● **TASK ITEM**:
Look below for the line containing "lithium lanthanum antimonide" and the line containing "functional: PBE+U"; repeat exactly those two lines and all lines between them, and nothing else.

[Stored data]
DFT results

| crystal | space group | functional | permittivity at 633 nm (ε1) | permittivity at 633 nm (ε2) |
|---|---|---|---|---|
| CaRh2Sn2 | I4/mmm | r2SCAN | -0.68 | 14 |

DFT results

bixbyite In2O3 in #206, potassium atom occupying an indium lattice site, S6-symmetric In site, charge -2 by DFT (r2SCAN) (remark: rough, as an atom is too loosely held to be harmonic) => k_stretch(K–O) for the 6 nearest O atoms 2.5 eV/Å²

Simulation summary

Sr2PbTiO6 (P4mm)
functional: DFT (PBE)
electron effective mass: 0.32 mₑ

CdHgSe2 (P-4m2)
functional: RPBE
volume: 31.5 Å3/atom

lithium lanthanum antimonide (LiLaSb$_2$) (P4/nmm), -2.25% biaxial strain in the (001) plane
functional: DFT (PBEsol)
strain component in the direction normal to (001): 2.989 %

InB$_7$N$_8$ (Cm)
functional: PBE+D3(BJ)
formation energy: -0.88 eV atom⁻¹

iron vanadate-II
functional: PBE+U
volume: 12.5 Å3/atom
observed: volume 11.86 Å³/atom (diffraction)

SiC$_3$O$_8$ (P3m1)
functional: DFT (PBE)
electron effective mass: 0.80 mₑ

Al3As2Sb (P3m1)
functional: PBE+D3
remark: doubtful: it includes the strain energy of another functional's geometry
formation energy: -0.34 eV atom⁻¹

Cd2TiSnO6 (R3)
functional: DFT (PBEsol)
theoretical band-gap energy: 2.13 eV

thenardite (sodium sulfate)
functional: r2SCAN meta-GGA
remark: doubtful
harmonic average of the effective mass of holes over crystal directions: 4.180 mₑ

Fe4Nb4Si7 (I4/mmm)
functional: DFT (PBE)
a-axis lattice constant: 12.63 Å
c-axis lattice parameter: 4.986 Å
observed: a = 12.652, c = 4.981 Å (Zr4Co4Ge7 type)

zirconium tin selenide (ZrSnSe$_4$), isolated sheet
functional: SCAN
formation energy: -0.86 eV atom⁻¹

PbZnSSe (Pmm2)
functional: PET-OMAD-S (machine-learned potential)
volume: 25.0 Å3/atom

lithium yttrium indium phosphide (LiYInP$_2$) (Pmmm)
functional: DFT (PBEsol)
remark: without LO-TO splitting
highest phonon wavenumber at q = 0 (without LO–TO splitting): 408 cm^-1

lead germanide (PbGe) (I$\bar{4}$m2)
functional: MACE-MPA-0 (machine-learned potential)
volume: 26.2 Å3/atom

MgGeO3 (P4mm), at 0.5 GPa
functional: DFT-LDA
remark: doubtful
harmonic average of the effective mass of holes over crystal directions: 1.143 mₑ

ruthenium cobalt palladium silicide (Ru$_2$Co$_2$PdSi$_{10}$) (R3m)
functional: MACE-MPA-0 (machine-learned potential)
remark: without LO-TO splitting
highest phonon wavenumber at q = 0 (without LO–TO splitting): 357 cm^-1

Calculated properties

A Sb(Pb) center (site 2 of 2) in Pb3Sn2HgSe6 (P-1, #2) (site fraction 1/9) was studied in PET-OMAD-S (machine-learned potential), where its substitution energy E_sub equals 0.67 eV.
* * *
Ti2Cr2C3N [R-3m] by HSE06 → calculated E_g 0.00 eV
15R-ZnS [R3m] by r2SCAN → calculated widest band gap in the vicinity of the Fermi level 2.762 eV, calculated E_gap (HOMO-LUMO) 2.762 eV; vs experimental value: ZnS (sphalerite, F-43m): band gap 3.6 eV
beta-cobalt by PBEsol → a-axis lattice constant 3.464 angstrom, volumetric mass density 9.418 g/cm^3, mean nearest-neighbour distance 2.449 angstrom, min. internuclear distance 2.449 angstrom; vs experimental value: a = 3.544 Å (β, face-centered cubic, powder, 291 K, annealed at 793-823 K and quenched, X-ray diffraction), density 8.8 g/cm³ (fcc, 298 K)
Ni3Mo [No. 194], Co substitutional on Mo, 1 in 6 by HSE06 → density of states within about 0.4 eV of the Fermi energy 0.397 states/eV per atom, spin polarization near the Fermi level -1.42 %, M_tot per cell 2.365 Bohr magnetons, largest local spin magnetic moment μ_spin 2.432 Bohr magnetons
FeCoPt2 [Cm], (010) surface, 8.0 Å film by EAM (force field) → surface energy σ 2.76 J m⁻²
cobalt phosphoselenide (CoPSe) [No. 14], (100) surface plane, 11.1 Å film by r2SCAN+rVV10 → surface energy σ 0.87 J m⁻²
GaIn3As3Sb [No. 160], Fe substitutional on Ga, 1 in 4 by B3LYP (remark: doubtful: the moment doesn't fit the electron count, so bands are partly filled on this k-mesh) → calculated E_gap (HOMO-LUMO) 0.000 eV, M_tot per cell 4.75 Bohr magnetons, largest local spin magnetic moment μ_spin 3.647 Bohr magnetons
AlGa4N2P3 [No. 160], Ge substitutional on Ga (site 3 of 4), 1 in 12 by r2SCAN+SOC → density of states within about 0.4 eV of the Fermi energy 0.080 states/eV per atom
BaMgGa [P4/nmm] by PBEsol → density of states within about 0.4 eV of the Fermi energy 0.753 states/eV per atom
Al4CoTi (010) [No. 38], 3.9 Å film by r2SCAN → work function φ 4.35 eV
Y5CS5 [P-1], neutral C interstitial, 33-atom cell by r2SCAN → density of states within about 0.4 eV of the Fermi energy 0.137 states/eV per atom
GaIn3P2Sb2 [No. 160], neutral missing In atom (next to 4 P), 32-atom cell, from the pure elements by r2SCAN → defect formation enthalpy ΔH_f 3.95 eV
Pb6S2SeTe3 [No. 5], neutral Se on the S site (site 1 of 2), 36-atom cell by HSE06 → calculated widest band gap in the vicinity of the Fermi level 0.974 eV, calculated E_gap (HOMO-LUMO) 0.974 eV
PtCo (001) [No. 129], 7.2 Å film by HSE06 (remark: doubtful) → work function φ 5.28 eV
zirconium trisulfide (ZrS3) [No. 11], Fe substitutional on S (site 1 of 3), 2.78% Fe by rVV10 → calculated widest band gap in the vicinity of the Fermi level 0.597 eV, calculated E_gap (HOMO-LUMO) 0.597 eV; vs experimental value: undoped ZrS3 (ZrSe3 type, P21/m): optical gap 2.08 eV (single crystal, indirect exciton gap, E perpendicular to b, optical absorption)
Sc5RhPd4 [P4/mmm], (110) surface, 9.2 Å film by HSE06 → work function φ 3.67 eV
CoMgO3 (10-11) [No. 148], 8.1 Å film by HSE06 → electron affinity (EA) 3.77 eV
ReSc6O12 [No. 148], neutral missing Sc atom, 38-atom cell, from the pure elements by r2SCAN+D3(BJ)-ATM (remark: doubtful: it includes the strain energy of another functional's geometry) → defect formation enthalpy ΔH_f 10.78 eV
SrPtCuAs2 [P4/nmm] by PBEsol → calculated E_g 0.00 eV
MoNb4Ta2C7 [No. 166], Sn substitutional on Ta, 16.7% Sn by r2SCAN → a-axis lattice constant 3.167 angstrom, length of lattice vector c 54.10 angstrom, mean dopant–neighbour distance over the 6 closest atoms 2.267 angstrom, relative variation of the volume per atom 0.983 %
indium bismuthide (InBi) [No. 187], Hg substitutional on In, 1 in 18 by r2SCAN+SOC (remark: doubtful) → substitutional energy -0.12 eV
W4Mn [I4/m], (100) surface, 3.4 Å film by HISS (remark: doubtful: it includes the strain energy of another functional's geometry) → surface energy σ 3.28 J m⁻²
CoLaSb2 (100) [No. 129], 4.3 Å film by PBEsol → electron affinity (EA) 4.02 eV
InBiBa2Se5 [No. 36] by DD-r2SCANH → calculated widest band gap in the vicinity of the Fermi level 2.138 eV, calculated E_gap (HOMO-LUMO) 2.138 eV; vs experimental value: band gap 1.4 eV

● **ANSWER TO THE PROBLEM**:
lithium lanthanum antimonide (LiLaSb$_2$) (P4/nmm), -2.25% biaxial strain in the (001) plane
functional: DFT (PBEsol)
strain component in the direction normal to (001): 2.989 %

InB$_7$N$_8$ (Cm)
functional: PBE+D3(BJ)
formation energy: -0.88 eV atom⁻¹

iron vanadate-II
functional: PBE+U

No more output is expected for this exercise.